One million cars is hardly a milestone; Toyota easily sells over a million Corollas in a single year. The 911 isn’t even the best-selling Porsche anymore; the Macan SUV is. But for gearheads everywhere, the one millionth 911 means F.A. Porsche was correct: this unusual little sports car was — against all odds — a brilliant idea. The 911 exemplifies the notion that you don’t have to be the biggest, most powerful, or most beautiful — you’ve just got to be the smartest.
This unusual Porsche had everything backwards. Where most sports cars had their engines in the front, the 911 shared a layout with the humble Volkswagen Beetle, with its engine at the back — behind the rear wheels. It was supposed to be called the Porsche 901, but the French automaker Peugeot had trademarked that number. So, the pragmatic planners at Porsche figured since they had a bunch of extra “1s” lying around, they’d call it the 911.
Its shape was similarly pragmatic. The roofline sloped down to the bumper, creating a bulbous rear end to house the engine. The windshield was steep, almost vertical, and the nose very low to keep things compact. Two big round headlights marked the front. As F.A. Porsche said, the form was so right, there was no need for embellishment.

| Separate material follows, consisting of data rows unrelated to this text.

Simulation summary

- gas-phase W(C<sub>2</sub>H<sub>4</sub>)(CO)<sub>4</sub>⁺ production via e⁻ + W(C<sub>2</sub>H<sub>4</sub>)(CO)<sub>5</sub> → W(C<sub>2</sub>H<sub>4</sub>)(CO)<sub>4</sub>⁺ + CO + 2e⁻: PBE0-D3(BJ)//ωB97X-D3(BJ) (remark: not checked against measurements) reaction threshold energy from thermochemistry at 0 K 9.52 eV
- the gas-phase dissociative ionization e⁻ + BH(NMe3) → B(NMe3)⁺ + H + 2 e⁻: CCSD(T)//ωB97X-D3(BJ) (remark: not checked against measurements; a ground state's spin is unsure) reaction threshold energy from thermochemistry at 0 K 8.75 eV
- dissociation of an isolated CHF<sub>2</sub> molecule into CF<sub>2</sub> and H⁻ upon capture of a free electron: PBE0-D3(BJ)//ωB97X-D3(BJ) (remark: not checked against measurements) reaction threshold energy from thermochemistry at 0 K 2.31 eV
- gas-phase reaction of Te(NH<sub>2</sub>) with a free electron to produce Te and the NH<sub>2</sub>⁻ anion: ωB97M-V//ωB97X-D3(BJ) (remark: not checked against measurements) reaction threshold energy from thermochemistry at 0 K 1.57 eV
- dissociative attachment process e + LuCl<sub>2</sub> → Cl + LuCl⁻ in the gas phase: r2SCAN-D4//ωB97X-D3(BJ) (remark: not checked against measurements) reaction threshold energy from thermochemistry at 0 K 4.30 eV
- the gas-phase ion-pair formation e⁻ + SH(OEt) → S(OEt)⁺ + H⁻ + e⁻: B2GP-PLYP-D3(BJ)//ωB97X-D3(BJ) (remark: not checked against measurements) reaction threshold energy from thermochemistry at 0 K 11.20 eV
- gas-phase dissociative ionization e⁻ + AlH3(OMe2) → AlH3⁺ + Me2O + 2 e⁻: r2SCAN-D4//ωB97X-D3(BJ) (remark: not checked against measurements) reaction threshold energy from thermochemistry at 0 K 11.17 eV
- gas-phase ion-pair formation e⁻ + GaMe2(NMe2) → GaMe2⁺ + NMe2⁻ + e⁻: ωB97M-V//ωB97X-D3(BJ) (remark: not checked against measurements) reaction threshold energy from thermochemistry at 0 K 8.82 eV
- the gas-phase dissociative electron attachment e⁻ + WF4 → WF3⁻ + F: PBE0-D3(BJ)//ωB97X-D3(BJ) (remark: not checked against measurements) reaction threshold energy from thermochemistry at 0 K 4.11 eV
- gas-phase electron-impact dissociative ionization e + C<sub>6</sub>HF<sub>5</sub> → C<sub>6</sub>F<sub>5</sub>⁺ + H + 2e, parent molecule: pentafluorobenzene: ωB97M-V//ωB97X-D3(BJ) (remark: a ground state's spin is unsure; spin-contaminated) reaction threshold energy from thermochemistry at 0 K 14.74 eV
- dissociation of an isolated CBrI molecule into CBr and I⁻ upon capture of a free electron: CCSD(T)//ωB97X-D3(BJ) (remark: not checked against measurements) reaction threshold energy from thermochemistry at 0 K -0.95 eV
- gas-phase ion-pair formation e⁻ + InH(OtBu) → In(OtBu)⁺ + H⁻ + e⁻: PBE0-D3(BJ)//ωB97X-D3(BJ) (remark: not checked against measurements) reaction threshold energy from thermochemistry at 0 K 8.31 eV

YClBr2 (C2/m), +1.5% biaxial strain in the (001) plane by HSE06+D3 -> theoretical electronic band gap 5.4 eV
tetragonal NbTiZn2 (P4/mmm), under uniaxial strain of -2% in the [100] direction by OFR2 -> theoretical electronic band gap 0.0 eV
hexagonal N6RuW5 (P-6m2) by DFT-HSE06 -> theoretical electronic band gap 0.0 eV
orthorhombic BiF3Fr2H3Rb (Fmm2) by DFT-PBEsol -> theoretical electronic band gap 1.8 eV
InSiS3 (P-31m), +0.5% biaxial strain in the (0001) plane by rVV10 -> theoretical electronic band gap 0.8 eV
CuSc2O (R3m), +3% biaxial strain in the (0001) plane by WC -> theoretical electronic band gap 0.0 eV
rhombohedral MgS (R3m) by DFT-HSE06 -> theoretical electronic band gap 4.6 eV
hexagonal Sc2Si (P-62m), in the unit cell of Ti2Si by DFT-PBEsol -> theoretical electronic band gap 0.0 eV
trigonal ClF2K3 (P-3m1) by B3LYP -> theoretical electronic band gap 6.4 eV
hexagonal MoSiTi (P-62m) by DFT-HSE06 -> theoretical electronic band gap 0.0 eV
hexagonal AsCuLa (P63/mmc) by DFT-HSE06 -> theoretical electronic band gap 0.0 eV
triclinic Bi4O7 (P-1), -3% (100) biaxial strain by DFT-HSE06 -> theoretical electronic band gap 2.1 eV; vs measured: unstrained Bi4O7 (P-1): band gap = 1.89 eV (optical gap quoted from earlier work)
tetragonal CaCo2SiSn (I4mm) by HISS -> theoretical electronic band gap 0.0 eV
rhombohedral BiBr6CsLi2 (R-3) by DFT-PBEsol -> theoretical electronic band gap 3.3 eV
orthorhombic AgSrZn (Imm2) by DFT-HSE06 -> theoretical electronic band gap 0.0 eV
ZrAuGa (F-43m), +0.75% uniaxial strain along [001] by PBEsol+SOC -> theoretical electronic band gap 0.4 eV
monoclinic N3NbVZr (Cm) by DFT-PBEsol -> theoretical electronic band gap 0.0 eV
normal spinel Al2MgO4, -2.4% biaxial strain parallel to (111), zero out-of-plane strain by GLLB-SC -> theoretical electronic band gap 9.5 eV
monoclinic Cu3In2O6Sc (C2/m) by DFT (LDA) -> theoretical electronic band gap 1.0 eV
LaAuGa6 (P4/mmm) by DFT-PBEsol -> theoretical electronic band gap 0.0 eV
orthorhombic Au2MoTa (Pmmm) by DFT-HSE06 -> theoretical electronic band gap 0.0 eV
FeSi (P6/mmm) by DFT-r2SCAN -> theoretical electronic band gap 0.0 eV; vs measured: FeSi (P213): band gap = 0.04 eV (approximate, correlated semiconductor, low-temperature gap)
trigonal HfS4Sn (P3m1), -1.5% (0001) biaxial strain by PBE0-1/3 -> theoretical electronic band gap 3.0 eV
cubic AgLiNaSb (F-43m) by DFT-PBEsol -> theoretical electronic band gap 0.0 eV
zincblende MgTe, under +4.5% shear between [001] and [110] by DFT-HSE06 -> theoretical electronic band gap 3.1 eV; vs measured: unstrained MgTe (F-43m): band gap = 3.67 eV (2 K)
tetragonal LaO2 (I4/mmm), in the unit cell of LaN2 by DFT-HSE06 -> theoretical electronic band gap 0.0 eV
orthorhombic Be4CdSSe4 (Imm2) by DD-RSH-CAM -> theoretical electronic band gap 4.1 eV
cubic Na3Sb (Fm-3m), +1% uniaxial strain along [001], other dimensions held by revM06 -> theoretical electronic band gap 2.6 eV; vs measured: Na3Sb (hexagonal, Na3As type, P63/mmc): band gap = 1.1 eV (n-type)
hexagonal GeMn (P6/mmm) by DFT-r2SCAN -> theoretical electronic band gap 0.0 eV; vs measured: GeMn (P213): band gap = 0 eV (a metal, no gap)
rhombohedral NaSbSe2 (R-3m) by DFT-HSE06 -> theoretical electronic band gap 1.1 eV; vs measured: NaSbSe2 (Fm-3m): band gap = 1.3 eV (298 K, approximate)
β-W by HISS -> theoretical electronic band gap 0.0 eV; vs measured: band gap = 0 eV (β, a metal, no gap)
AgO2F6 (P-1), at 1 GPa by HSE12s -> theoretical electronic band gap 3.3 eV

First-principles data

compound	symmetry	observed	method	result
YScO3	P63/mmc	YScO3 (perovskite, Pnma): density 4.931 g/cm³ (from unit-cell volume)	DFT-r2SCAN	crystal density 4.47 g/cc; cohesive energy E_c 7.17 eV per atom
Sc2ZrO5	Cmcm	-	DFT-r2SCAN	crystal density 4.01 g/cc; energy above the convex hull of competing phases 20 meV/atom; cohesive energy E_c 7.29 eV per atom
Mn3SiB	Pm-3m	-	DFT-r2SCAN	crystal density 5.26 g/cc; energy above the convex hull of competing phases 362 meV/atom; cohesive energy E_c 4.14 eV per atom; N(E_F) 0.48 per eV per atom
AlCO2N	C2/c	-	DFT-r2SCAN	crystal density 2.99 g/cc; energy above the convex hull of competing phases 341 meV/atom; cohesive energy E_c 5.86 eV per atom
Fe2W2O9	Cmc2_1	-	r²SCAN+U	crystal density 5.55 g/cc; energy above the convex hull of competing phases 75 meV/atom
Fe3Sb2	P-3m1	-	r²SCAN+rVV10	crystal density 7.26 g/cc; energy above the convex hull of competing phases 50 meV/atom; cohesive energy E_c 4.02 eV per atom
BiNi3O6	R-3m	-	r²SCAN+U+rVV10	crystal density 8.02 g/cc; energy above the convex hull of competing phases 258 meV/atom
Si3PCl	Pca2_1	-	r²SCAN+rVV10	crystal density 2.25 g/cc; energy above the convex hull of competing phases 48 meV/atom; cohesive energy E_c 4.26 eV per atom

Computed values

HSE06 run on cubic ZrOS finished: ΔEf = -2.7 eV/atom
r²SCAN run on SrMn2P2 [I4/mmm, #139] finished: density ρ = 4.36 g/cc, energy of cohesion = 4.00 eV/atom
HSE06 run on BaGa2Te4 [Cccm, #66] finished: calculated energy band gap = 1.2 eV
r²SCAN run on Co3V3O8 [Imm2] finished: net spin moment = 0.3 μ_B/atom
r2SCAN+rVV10 run on K2Mg(CO3)2 [R-3m, #166] finished: ΔEf = -2.1 eV/atom
r2SCAN+rVV10 run on RbOH [Cmc21] finished: degree of cancellation of the positive CTE contribution by negative thermal expansion (NTE) modes at T = 300 K, calculated with r2SCAN = 0.0 %
r²SCAN run on CaCuSnF [P4/nmm, #129] finished: mean atomic volume = 18 Å3/atom
r2SCANh run on zinc-blende CdS finished: calculated minimum direct band gap = 2.13 eV, density ρ = 4.74 g/cc, decomposition energy (negative if stable) = -431 meV per atom [observed: band gap 2.5 eV (cubic, direct), density 4.82 g/cm³ (cubic)]
r2SCAN+rVV10 run on Ga2Al2Te3Se [P3m1, #156] finished: net spin moment = 0.0 μ_B/atom
r²SCAN run on Tb2Pd7Au7 [P222, #16] finished: density ρ = 14.76 g/cc, decomposition energy (negative if stable) = 48 meV per atom, Fermi-level density of states = 0.38 per eV per atom
r2SCAN+rVV10 run on AgAu2I3 [C2/m, #12] finished: net spin moment = 0.0 μ_B/atom
r2SCAN+U run on NaFeOF2 [Pna21, #33] finished: ΔEf = -2.4 eV/atom
r²SCAN run on γ-CsPbI3 [Pnma] finished: r2SCAN-calculated ε_inf = 4.98
r²SCAN run on MgBrCl [P21/c, #14] finished: r2SCAN-calculated ε_inf = 3.03
HSE06 run on NiHfS2 [Pnma, #62] finished: bulk modulus K at the HSE06 level = 104 GPa, modulus of rigidity from HSE06 = 59 GPa, elastic modulus E at the HSE06 level = 148 GPa
r²SCAN run on EuRuIrAs2 [P4/nmm] finished: max. atomic moment = 6.85 μ_B, magnetization = 0.00 T, abs(P(EF)) = 0.0 %, energy gain of the FM state over the most stable alternative spin configuration = -1 meV per magnetic atom
r²SCAN run on Ti3MnN [Pm-3m, #221] finished: ΔEf = -0.9 eV/atom
HSE06 run on RbLiSb2O6 [P-31m] finished: calculated minimum direct band gap = 5.18 eV, density ρ = 4.46 g/cc, decomposition energy (negative if stable) = -28 meV per atom
PBE run on Cs2BeSiS4 [Fddd, #70] finished: net spin moment = 0.0 μ_B/atom
r²SCAN run on ZrWCoB6 [Pmma] finished: density ρ = 8.44 g/cc, decomposition energy (negative if stable) = 77 meV per atom, energy of cohesion = 6.65 eV/atom, Fermi-level density of states = 0.34 per eV per atom
r2SCAN+U run on LiCoCrO4 [Imma, #74] finished: max. atomic moment = 2.35 μ_B, magnetization = 0.00 T, energy gain of the FM state over the most stable alternative spin configuration = -3 meV per magnetic atom
r²SCAN run on TiPtAl [P63/mmc, #194] finished: net spin moment = 0.0 μ_B/atom
r2SCAN+U run on MoReN2F4 [Imm2] finished: mean atomic volume = 16 Å3/atom
r²SCAN run on C14 TiMn2 finished: mean atomic volume = 14 Å3/atom [observed: volume 13.27 Å³/atom (diffraction)]
r2SCAN+U run on Na2WTcO6 [P2/c, #13] finished: mean atomic volume = 11 Å3/atom
r2SCAN+U run on Nd2FeAlO6 [P21/c] finished: mean atomic volume = 11 Å3/atom
r2SCAN+U+rVV10 run on MnNbBr4 [P63mc] finished: max. atomic moment = 4.32 μ_B, magnetization = 0.00 T, energy gain of the FM state over the most stable alternative spin configuration = -63.1 meV per magnetic atom
r2SCAN+U+rVV10 run on Mn12F23 [Cmmm, #65] finished: ΔEf = -2.9 eV/atom
r2SCANh run on InSbO4 [P-421m, #113] finished: mean atomic volume = 12 Å3/atom
PBE run on CeIrAl4Si2 [P4/mmm, #123] finished: net spin moment = 0.0 μ_B/atom
PBE run on Ba2IrC2 [Pnma, #62] finished: density ρ = 7.03 g/cc, decomposition energy (negative if stable) = 159 meV per atom, energy of cohesion = 5.29 eV/atom, Fermi-level density of states = 0.43 per eV per atom
r2SCANh run on Sr2AlSbO6 [Fm-3m] finished: ΔEf = -2.8 eV/atom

“The 911 was classic from the beginning,” said Dieter Landenberger, Porsche’s official historian. “It was never a modern car, it was not fashionable, but it was very classic-looking. I call it an archetype. If you ask a little kid to draw a sports car, very often something like a 911 comes out.”
The most remarkable thing about the original 911, from an aesthetic point of view, is that it has no hard lines. There are no sharp creases on the bodywork — the shape just flows. The same is true of the new 911, 54 years later. The surfaces are meticulously controlled to shape the reflections, to give form and motion to the volumes. It’s like a rolling Henry Moore sculpture. Without such rigour, it could’ve easily looked like a sad blob, a jellybean. That it doesn’t speaks to the skill of its creators.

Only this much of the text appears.